Galvani still has the charm - and head of hair - he possessed in Premier’s heyday (“Tall, handsome and silver haired… a cool, calm businessman,” gushed Everywoman magazine in 1956). And he’s still looking forward, talking about automation, the internet and so on - a fascination for the new inspired when he stepped into a US self-service grocery store in the 1940s.
“My first sight of it was fantastic,” says Galvani, recalling his posting to San Francisco with the Naval Information Service, after serving as a Naval lieutenant in the war. “My colleague took me to a Post Exchange store on Treasure Island. The selection they had! You could pick up products and look at them and put them back if you didn’t like them. There was no queuing at the counter. I was thrilled.”
Back then self-service was an alien concept to most British shopkeepers, whose margins were being constantly squeezed by mounting commodity prices, staffing costs and competition. Customers didn’t have it much better either - long queues and a lack of choice characterised the shopping experience in post-war Britain.
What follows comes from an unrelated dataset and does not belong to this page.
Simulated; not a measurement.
{"material": "amorphous Sb₂₈Ge₂₄Se₂₅Te₂₃", "family": "infrared chalcogenide glasses", "design": {"base": "Ge", "second": "Sb", "second_percent": 28, "third": "Te", "third_percent": 23, "fourth": "Se", "fourth_percent": 25}, "nominal_atomic_percent": {"Ge": 24.0, "Sb": 28.0, "Se": 25.0, "Te": 23.0}, "method": "One cell of this glass, which learned potentials quenched from the melt and DFT then relaxed. One cell's values scatter about the glass's. The melts were cooled under a load, which was chosen to bring six trial glasses near their measured densities. So fast a quench leaves more disorder than a real glass has, and the composition may really crystallise or unmix. VASP then calculated the cells in r²SCAN+rVV10 at one k-point, without spin. A learned potential proposes how the ions follow a strain or a field, and directions in which it slides are pinned. That can leave one cell's modulus a fifth too high. The moduli are Voigt's averages, an upper bound. Neighbours are counted within 0.4 Å of the sum of their covalent radii but not across four-membered rings, and their means are over the atoms. The mean bond length averages each kind of bond's median. The formation energy is from the elements' crystals and molecules, with no correction. The electrons' responses are plain r²SCAN's. The spectrum is of independent electrons on a finer mesh, with the empty bands raised by HSE06's shift. Tauc's line is fitted where α is 100,000 to 400,000 per cm. The index is at 1550 nm, from that spectrum alone. The index leaves out the defects' absorption, below the Tauc gap or under 0.25 eV in r²SCAN. A nearly gapless cell's index can be a fifth from the others'.", "check_against_measurements": {"summary": "Against measurements on chalcogenide films and glasses, this method's mean error, and its root-mean-square error in a change, were: density 3% low and 4% (32 cases, and 1 with no value); Young's modulus 14% low and 20% (32 cases); index 7% high and 11% (18 cases); dielectric constant κ 4% high and 24% (8 cases, and 2 with no value); Tauc gap 22% low and 29% (27 cases). Over amorphous materials of all sorts, they were 1% high and 2% for 50 bond lengths, and 1% high and 13% for 53 coordination numbers. Between like materials the Tauc gap did no better than predicting no change. There were too few cases to judge dielectric constant κ. No formation energy or thermal conductivity was compared.", "properties": {"density": {"bar": "met", "least_change_taken_as_resolved": "10%"}, "Young's modulus": {"bar": "missed, with an error in a change of 20%, against a bar of 13% and 44% for predicting no change", "least_change_taken_as_resolved": "22%"}, "refractive index": {"bar": "missed, with an error in a change of 11%, against a bar of 3.5% and 22% for predicting no change", "least_change_taken_as_resolved": "13%"}, "mean bond length": {"bar": "missed, with an error in a change of 2.7% among films, against a bar of 2% and 22% for predicting no change", "least_change_taken_as_resolved": "4%"}, "mean coordination number": {"bar": "missed, with an error in a change of 13% (15% among films), against a bar of 10% and 69% for predicting no change", "least_change_taken_as_resolved": "17%"}}, "failed": {"Tauc gap, between like materials": "an error in a change of 29%, against a bar of 9% and 24% for predicting no change"}}, "atoms_in_the_cell": {"Ge": 24, "Sb": 28, "Se": 25, "Te": 23}, "density_g_per_cm3": 5.432, "youngs_modulus_gpa": 23.826, "mean_coordination": 2.88, "mean_bond_length_angstrom": 2.67, "formation_energy_ev_per_atom": -0.046, "static_dielectric_constant": 33.082, "refractive_index": 4.393, "tauc_gap_ev": 0.645, "bulk_modulus_gpa": 19.765, "shear_modulus_gpa": 9.17, "electronic_dielectric_constant": 16.356, "hse06_gap_between_levels_at_gamma_ev": 0.605, "failures": [], "structure_from_the_learned_potential": {"cubic_cell_side_angstrom": 14.493, "positions_angstrom": {"Ge": [[0.797, 11.069, 4.581], [8.116, 4.664, 4.857], [5.313, 7.501, 5.438], [8.658, 6.486, 2.417], [10.321, 1.738, 5.48], [1.992, 2.955, 0.784], [8.692, 8.827, 3.21], [11.139, 9.538, 0.086], [10.916, 11.279, 4.99], [13.307, 7.337, 12.056], [14.212, 12.802, 3.075], [3.876, 9.682, 14.072], [13.185, 8.733, 3.065], [8.18, 12.342, 7.3], [1.053, 13.922, 10.261], [10.137, 8.977, 5.179], [0.009, 10.88, 10.604], [4.351, 12.397, 4.448], [5.077, 10.036, 10.893], [1.885, 1.552, 13.262], [6.584, 9.417, 4.412], [11.013, 0.096, 3.677], [9.952, 0.738, 0.268], [6.016, 6.95, 11.524]], "Sb": [[5.234, 1.352, 3.791], [9.925, 0.829, 11.227], [12.048, 11.55, 11.584], [1.661, 7.083, 5.735], [9.015, 8.58, 7.591], [1.313, 13.627, 14.189], [4.001, 13.019, 0.541], [3.972, 1.517, 11.625], [12.446, 7.653, 5.379], [2.597, 6.455, 9.639], [0.003, 2.72, 11.81], [9.566, 4.713, 8.715], [4.298, 11.975, 9.289], [2.523, 3.196, 5.485], [5.752, 0.751, 14.275], [4.582, 4.263, 12.379], [13.197, 11.194, 14.231], [7.432, 3.543, 12.611], [12.072, 12.228, 7.165], [7.075, 14.33, 2.165], [8.784, 10.428, 1.067], [2.171, 12.101, 11.841], [1.901, 1.873, 9.597], [3.964, 0.535, 7.687], [1.096, 5.515, 0.752], [13.103, 3.023, 2.56], [12.772, 1.761, 8.262], [7.529, 8.371, 13.865]], "Se": [[5.239, 10.772, 2.953], [3.574, 8.346, 11.808], [11.915, 14.477, 1.4], [5.764, 13.83, 5.74], [5.859, 10.884, 13.007], [6.727, 8.647, 9.924], [11.938, 7.63, 1.37], [6.694, 10.36, 6.612], [0.617, 12.225, 8.617], [10.216, 5.301, 3.877], [6.756, 5.107, 2.979], [0.831, 1.687, 2.493], [4.952, 5.149, 9.903], [10.669, 2.367, 13.212], [2.769, 11.494, 5.924], [7.995, 2.408, 5.595], [13.095, 14.138, 4.861], [12.295, 11.083, 2.984], [9.364, 12.86, 4.076], [9.01, 6.216, 0.121], [3.326, 14.055, 2.952], [4.656, 2.941, 6.966], [10.11, 10.953, 8.531], [10.977, 6.895, 8.378], [8.702, 1.838, 1.951]], "Te": [[7.115, 6.107, 6.814], [5.31, 7.809, 0.976], [4.576, 2.975, 1.244], [10.313, 0.286, 7.718], [3.697, 5.926, 4.131], [13.206, 4.195, 14.419], [1.69, 0.523, 6.077], [1.291, 9.134, 2.864], [11.701, 3.54, 10.149], [8.763, 13.496, 13.252], [13.929, 9.844, 6.571], [12.111, 3.551, 6.092], [13.193, 14.407, 11.307], [0.312, 9.0, 13.605], [14.311, 8.404, 9.769], [10.88, 8.818, 12.051], [6.927, 12.783, 9.667], [7.492, 1.985, 10.311], [1.391, 5.273, 12.031], [8.72, 5.712, 11.271], [3.719, 8.3, 7.38], [1.119, 4.784, 7.528], [14.458, 5.36, 3.435]]}}, "structure_relaxed_by_dft": {"cubic_cell_side_angstrom": 14.543, "positions_angstrom": {"Ge": [[0.928, 11.166, 4.499], [8.036, 4.611, 4.922], [5.341, 7.4, 5.479], [8.659, 6.497, 2.479], [10.315, 1.585, 5.416], [2.036, 2.979, 0.93], [8.673, 8.844, 3.242], [11.106, 9.613, 0.083], [10.892, 11.439, 4.943], [13.202, 7.352, 12.009], [14.257, 12.868, 3.013], [3.871, 9.766, 14.031], [13.232, 8.866, 3.009], [8.453, 12.165, 7.237], [1.103, 13.987, 10.402], [10.181, 9.1, 5.174], [0.094, 10.953, 10.747], [4.425, 12.418, 4.558], [5.14, 10.154, 10.808], [1.796, 1.619, 13.454], [6.575, 9.376, 4.492], [11.219, 0.284, 3.273], [10.164, 0.482, 0.043], [6.054, 6.991, 11.515]], "Sb": [[5.675, 1.177, 3.97], [9.879, 0.857, 11.118], [12.132, 11.648, 11.644], [1.646, 7.151, 5.839], [9.19, 8.625, 7.652], [1.239, 13.689, 14.295], [3.874, 13.034, 0.667], [3.907, 1.614, 11.832], [12.53, 7.823, 5.335], [2.542, 6.535, 9.759], [14.383, 2.802, 12.076], [9.642, 4.774, 8.728], [4.493, 12.216, 9.281], [2.149, 3.206, 5.598], [5.646, 0.649, 14.377], [4.599, 4.339, 12.547], [13.233, 11.204, 14.278], [7.447, 3.557, 12.638], [12.251, 12.36, 7.024], [7.175, 14.142, 2.038], [8.749, 10.461, 1.097], [2.297, 12.195, 11.965], [1.901, 1.929, 9.764], [3.956, 0.833, 7.926], [1.12, 5.547, 0.778], [13.143, 3.045, 2.682], [12.85, 1.692, 8.22], [7.517, 8.436, 13.917]], "Se": [[5.245, 10.775, 3.041], [3.582, 8.496, 11.734], [12.204, 14.182, 0.896], [5.896, 13.796, 5.841], [5.884, 10.94, 12.999], [6.802, 8.684, 9.932], [11.879, 7.716, 1.415], [6.709, 10.333, 6.675], [0.696, 12.301, 8.746], [10.15, 5.241, 3.961], [6.705, 5.178, 3.042], [0.829, 1.732, 2.626], [4.85, 5.118, 10.013], [10.653, 2.324, 13.161], [2.804, 11.524, 6.01], [7.887, 2.372, 5.714], [13.229, 14.155, 4.831], [12.322, 11.149, 2.952], [9.515, 13.068, 3.928], [8.974, 6.268, 0.174], [3.443, 14.114, 3.116], [4.474, 3.111, 6.747], [10.355, 10.855, 8.542], [11.102, 6.919, 8.477], [8.882, 1.548, 1.802]], "Te": [[7.129, 6.047, 6.909], [5.245, 7.839, 0.922], [4.621, 2.935, 1.301], [10.371, 0.203, 7.784], [3.617, 5.856, 4.227], [13.232, 4.253, 14.496], [1.722, 0.454, 6.278], [1.301, 9.151, 2.784], [11.754, 3.497, 10.128], [8.776, 13.438, 13.072], [14.04, 9.993, 6.495], [12.163, 3.477, 6.119], [13.261, 14.484, 11.412], [0.19, 8.878, 13.68], [14.299, 8.515, 9.786], [10.811, 8.941, 12.087], [7.206, 12.756, 9.588], [7.432, 2.087, 10.275], [1.257, 5.378, 12.103], [8.73, 5.756, 11.286], [3.789, 8.281, 7.429], [0.932, 4.947, 7.674], [14.397, 5.48, 3.395]]}}, "run_times": ["melt and quench on a learned NEP in LAMMPS, and an anneal on PET-MAD-S 1.6, 6 runs (100 atoms): 946 to 1,264 s each on 4 vCPUs (AMD EPYC).", "r²SCAN+rVV10 relaxation in VASP, 6 runs (100 atoms): 499 to 1,232 s each on 16 vCPUs (AMD EPYC, Intel Xeon).", "r²SCAN response to a field in VASP, 4 runs (100 atoms): 2,032 to 4,271 s each on 16 vCPUs (AMD EPYC, Intel Xeon).", "r²SCAN+rVV10 force constants in VASP, 4 runs (100 atoms): 454 to 694 s each on 16 vCPUs (AMD EPYC, Intel Xeon).", "r²SCAN+rVV10 elastic constants in VASP, 6 runs (100 atoms): 675 to 1,322 s each on 16 vCPUs (AMD EPYC).", "HSE06 levels in VASP, 4 runs (100 atoms): 169 to 213 s each on 16 vCPUs (AMD EPYC, Intel Xeon).", "r²SCAN optical spectrum in VASP, 4 runs (100 atoms): 631 to 835 s each on 16 vCPUs (AMD EPYC)."]}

Still, few shared Galvani’s enthusiasm for the supermarket craze sweeping the US.
“The people of this country have long been accustomed to counter service, and it is doubtful whether they would be content to wander round a store hunting for goods,” opined this magazine in 1947 as British retailers experimented with self-service. The Grocer was wrong. Within five years, almost 1,000 shopkeepers had switched over and were enjoying boosted turnover and slashed overheads as a result.
During the Second World War, the Co-op could claim to have opened the first self-service store, using cannibalised shopping equipment. And in 1948, it opened the first full-service store, in Manor Park, Essex. Sainsbury’s was another early pioneer, launching its first self-service store in 1950.
But it was Galvani’s store, in Streatham, opened in 1951, that marked the birth of the supermarket in the sense we understand it today. As the sales manager for Express Dairies, Galvani persuaded the board to launch a one-stop shop, stocking everything from fruit & veg, canned goods and dairy to household and personal care items (it was the first grocery store to stock sanitary towels). “The Co-op claims to have been the first but didn’t have the selection,” he says. “Sainsbury’s said the one in Croydon was the first but it wasn’t because they didn’t sell greengroceries - it was a large self-service store. I vividly recall Lord Alan Sainsbury coming to Streatham Hill and saying: ‘Oh my god, you’ll never see fresh produce in my stores’.”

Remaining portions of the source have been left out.